C++ templates - generalize scalar product for double and complex<double> vectors

Question

I am trying to overload the * operator for computing the scalar product for both vector<double> and vector<complex<double>> vectors using templates, and I arrived to this after trying everything I know:

#include <iostream>
#include <complex>
#include <vector>
using namespace std;

template<typename T> T operator* (const vector<T> &a, const vector<T> &b) {
    T retvar; complex<double> c = 0;
    for (int i = 0; i < b.size(); i++) c += conj(a[i])*b[i];
    if (is_same<T, double>::value) retvar = c.real();
    else                           retvar = c;  // (*) the error is generated by this line
    return retvar;
}

int main() {
    vector<double> a, b;
    a.push_back(5); b.push_back(3);
    cout << a*b << endl;
    return 0;
}

What I am trying to do is: I compute the scalar product as for complex numbers, and then I return it contained in a variable which type is given by the template, to avoid any weird casting.
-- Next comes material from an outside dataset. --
Computed values

Sc3CoPb3Ge2 (P-62m, hexagonal) was studied in PBEsol+SOC, where its net magnetic moment μ equals 0.08 μ_B/atom.

Within HSE12s, MgMnIn4Se8 (R3m, rhombohedral) (remark: not the ground state) is found to have a net magnetic moment μ of 0.36 μ_B/atom.

TiWCoCu (Pm, monoclinic) was studied in EV93, where its net magnetic moment μ equals 0.16 μ_B/atom.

However, g++ throws the following error at line (*):

error: assigning to 'double' from incompatible type 'complex<double>'

I honestly ran out of ideas, what would be a good way to get out of this without overloading the operator twice ?

Answer 1

Dont overload operators of types you dont own. Instead you can write a

template <typename T>
struct my_vect {
    std::vector<T> data;
    T operator* (const my_vect<T>& other);
};

Next, std::conj returns a complex number, no matter what was the type of the argument. In my opinion this is unfortunate, because in maths there is no difference between the scalar product of complex vectors and non-complex vectors. The conjugate of a real number is a real number. To restore that nice property one can use a my_conj :

template <typename T> struct is_complex : std::false_type {};
template <typename T> struct is_complex<std::complex<T>> :std::true_type {};


template <typename T>
T my_conj(const T&t) {
    if constexpr (is_complex<T>::value) return std::conj(t);
    else return t;
}

Now the definition of the scalar product can be the same for complex and non complex vectors. Complete example:

#include <vector>
#include <complex>
#include <iostream>
#include <type_traits>

template <typename T> struct is_complex : std::false_type {};
template <typename T> struct is_complex<std::complex<T>> :std::true_type {};


template <typename T>
T my_conj(const T&t) {
    if constexpr (is_complex<T>::value) return std::conj(t);
    else return t;
}


template <typename T>
struct my_vect {
    std::vector<T> data;
    T operator* (const my_vect<T>& other) {
        T result;
        for (size_t i = 0; i < data.size(); i++) result += my_conj(data[i])*other.data[i];
        return result;
    }
};

int main() {
   my_vect<double> x{{1,2,3}};
   std::cout << x*x << '\n';
   my_vect<std::complex<double>> y{{ {1,2} }};
   std::cout << y*y;
}

PS: You should check that the two vectors are of same size.